We just bought a home in Palo Alto and are in the process of getting all our paperwork/insurance in order. Our insurance company has offered us earthquake insurance along with the standard homeowners/flood insurance, but of course the earthquake insurance premium is pretty steep.
We are first-time homebuyers and so have never gone through this process. Is it pretty standard to buy earthquake insurance in the Bay area despite the high premiums?
- No, we have lived in Palo Alto for over 20 years and owned a house for about 19 and we have never had earthquake insurance. From our research, the premiums are high, the deductibles huge and the payout not great. From conversations with my friends most don’t have it.
- We do not have earthquake insurance. Either the premium or the deductible is usually very high – I think we were offered a $25K deductible – so unless it’s a catastrophic earthquake, your claim is unlikely to be more than the deductible. However, you may feel that you do want the assurance of having damage to your home covered in the event of a bad earthquake.

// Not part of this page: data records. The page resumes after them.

When BaF10Sc2Sr (space group C2, #5) is calculated with HSE06 hybrid DFT, the theoretical band gap is 9.0 eV.

We ran GFN1-xTB (tight binding) on wurtzite InN (space group P63mc) (+0.75% biaxial strain in the (0001) plane) and found that its energy relative to the unstrained cell is 0.809 meV/atom and its mean in-plane stress, positive in tension is 0.965 GPa.

We ran HSE06+D3(BJ) on Sn4TeS7 (space group P3m1) (+1.5% biaxial strain in the (0001) plane) and found that its theoretical smallest direct gap is 1.635 eV and its hole mass (harmonic mean over directions) is 0.540 m_e.

We ran r2SCAN meta-GGA on C6Ge3NbTa2 (space group P3m1, #156) and found that its density is 7.839 g/cm³, its mean distance to the nearest neighbour is 2.025 Å, its lattice constant a is 3.291 Å, its lattice constant c is 16.82 Å and its mean distance from the Nb site to its 4 nearest neighbours is 2.079 Å.

We ran PET-OMat-S (machine-learned potential) on MnFe11Ag4Pd2Ni2 (space group I4mm) and found that its lowest optical phonon at the zone centre (negative if imaginary) is 49.34 cm⁻¹.

When Pb6CdSTe6 (space group R3m) (+0.5% biaxial strain in the (0001) plane) is calculated with PET-MAD-S 1.6 (machine-learned potential), the volume is 33 Å³ per atom.

We ran DFT (PBEsol) on Al6CuRu5 (space group Cmmm, #65) and found that its theoretical band gap is 0.0 eV.

We ran PET-OMAD-S (machine-learned potential) on BiGaPt2Zr2 (space group I-42d, #122) and found that its elastic constant C44 is 65.90 GPa, its Poisson's ratio (Hill average) is 0.309, its longitudinal speed of sound in a polycrystal is 4.357 km/s, its transverse speed of sound in a polycrystal is 2.293 km/s and its elastic Debye temperature is 277.0 K.

When MoO12W3 (space group I4mm, #107) (+2% biaxial strain in (110), no Poisson relaxation) is calculated with r2SCAN meta-GGA (remark: doubtful), the electron effective mass is 0.27 electron masses.

We ran r2SCAN meta-GGA on CS14 (space group R-3m) (+3% biaxial strain in the (0001) plane) and found that its electron effective mass is 0.73 electron masses.

When Rb2BaCd2S4 (space group C2/m) (on the lattice of Cs2BaCd2S4) is calculated with HSE06 hybrid DFT (remark: doubtful), the hole mass (harmonic mean over directions) is 1.297 m_e.

We ran DFT-LDA on BaPdSi (space group P2_13, #198) and found that its density of states within about 0.4 eV of the Fermi level is 0.341 states/eV per atom.

When TiV6Mn2 (space group C2/m) is calculated with HSE06 hybrid DFT, the volume is 13 Å³ per atom.

We ran MS1 on As2Ba2Cu (space group Cmc2_1, #36) (remark: doubtful: it includes the strain energy of another functional's geometry) and found that its formation energy is -0.9 eV per atom.

We ran SCAN+rVV10 on Cs4CuKO2S (space group P4/mmm, #123) (remark: doubtful) and found that its hole mass (harmonic mean over directions) is 2.091 m_e.

When CGa4I6O (space group R3m, #160) (under 1 GPa) is calculated with HSE06+D3, the volume is 33 Å³ per atom.

When GeSe (space group P63mc) is calculated with DFT-LDA, the energy relative to the Pmma structure is 42.73 meV/atom.

When HfZrSi4C6 (space group Cm) is calculated with HSE06 hybrid DFT (remark: doubtful: it includes the strain energy of another functional's geometry), the formation energy is -0.1 eV per atom.

We ran HSE12s on InPt6Sb (space group P4/mmm, #123) (same cell size and shape as Ni6InSb) and found that its density of states within about 0.2 eV of the Fermi level is 0.212 states/eV per atom.

When Sr3CaO12 (space group C2) is calculated with GLLB-SC, the electron effective mass is 2.08 electron masses.

When CoNiPd2 (space group P-6m2, #187) is calculated with EAM (force field), the lowest optical phonon at the zone centre (negative if imaginary) is 36.06 cm⁻¹.

When Al6MnPb2 (space group P-62m, #189) is calculated with DFT (PBEsol), the transverse speed of sound in a polycrystal is 1.949 km/s and the elastic Debye temperature is 243.4 K.

When Fe2Pd2Pt3 (space group C2/m, #12) (spiral magnetic structure, 120° turn angle) is calculated with r2SCAN meta-GGA, the largest spin moment on one atom is 3.378 μB and the energy relative to the parallel start is 235.4 meV per Fe atom.

When GaMnTa (space group I4mm, #107) is calculated with HSE06 hybrid DFT, the theoretical band gap is 0.0 eV.

When CaAuP (space group I-4m2) is calculated with r2SCAN meta-GGA, the volume is 21 Å³ per atom. Measurements on CaAuP (P63/mmc) find a volume of 20.47 Å³/atom (diffraction).

We ran HSE06 hybrid DFT on CrF6Pt (space group P-1, #2) (spin-polarized, FM) (remark: doubtful: it includes the strain energy of another functional's geometry) and found that its formation energy is -2.1 eV per atom.

When LaYNi4Ga2 (space group P-6m2) is calculated with SevenNet-0 (machine-learned potential), the elastic constant C44 is 20.06 GPa, the Poisson's ratio (Hill average) is 0.345, the longitudinal speed of sound in a polycrystal is 3.868 km/s, the transverse speed of sound in a polycrystal is 1.880 km/s and the elastic Debye temperature is 242.6 K.

We ran DFT (PBEsol) on Cs2AgBiBr6 (space group Fm-3m) and found that its lattice constant a is 11.19 Å, its density is 5.038 g/cm³, its mean distance to the nearest neighbour is 3.002 Å, its shortest distance from Cs to its first shell of neighbours is 3.956 Å and its longest distance from Cs to its first shell of neighbours is 3.956 Å. In experiments on Cs2AgBiBr6 (Fm-3m), a = 11.25 Å (cubic double perovskite, powder X-ray diffraction).

We ran DFT (PBEsol) on As2CuO6Pt (space group R3, #146) and found that its magnetic moment is 0.1 μB per atom.

We ran HISS on GaHf6NSc (space group P3m1, #156) and found that its volume is 20 Å³ per atom.

When beta-acetonitrile (C2H3N) is calculated with HSE06+D3, the volume is 10 Å³ per atom. In the lab, it shows a volume of 10.74 Å³/atom (206 K, diffraction).

When Co4Ga3Zn (space group P4/mmm, #123) is calculated with HSE06 hybrid DFT, the density of states within about 0.2 eV of the Fermi level is 0.191 states/eV per atom, the shear modulus (Hill average) is 109.3 GPa, the Young's modulus (Hill average) is 276.1 GPa, the elastic constant C11 is 312.5 GPa, the elastic constant C12 is 137.9 GPa and the elastic constant C13 is 134.0 GPa.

- When my parents and I bought my first house in LA, my dad thought I was crazy to demand earthquake insurance. But I demanded that we add that to the insurance. Nine months later, the Northridge earthquake happened and I lived about two miles away from the epicenter. We had significant damage that was covered by the insurance, thank heavens.
- When my husband and I moved back to Northern California and became renters, it was one of the few things I asked for. He got it. It is expensive but it’s also better than taking your big investment and gambling that a quake won’t happen.
- Triple A (CSAA) offers earthquake insurance.
- The question to ask yourself is, what is your plan in the event of an earthquake that renders your home uninhabitable, and what are the chances of that happening. Many people think that the Bay Area is overdue for a major earthquake. If you could afford to rebuild on your own, or sell the land and move elsewhere, or have assets you could leverage to get a loan large enough to rebuild, then sure, you may not need earthquake insurance. If you’re “house poor,” as we used to say, then I would think hard about at least getting it for a few years until your situation is not so precarious.
- I’ve heard people before say, “Well, even if I don’t have earthquake insurance, when the big one hits the government will end up bailing everyone out anyway.” Between the example of Katrina and the economy I don’t think that’s true anymore, whether or not it ever was.
- We did get earthquake insurance because I (as an East Coaster) insisted on it; my West Coast husband thought I was crazy, and my sense is that the majority of people don’t buy it because it is so expensive and, since the deductibles are so high, you are basically insuring yourself against total loss. That said, our Allstate agent helped us find a competitive insurance company (not Allstate) that would provide earthquake insurance at a (relatively) reasonable rate. Some of the insurance companies are basically not in the market anymore. They’ve maxed out their risk. You have to find the companies still willing to be in the market. As a result, there is a LOT of variability in rates and you should be sure to have an honest broker who can help you shop around.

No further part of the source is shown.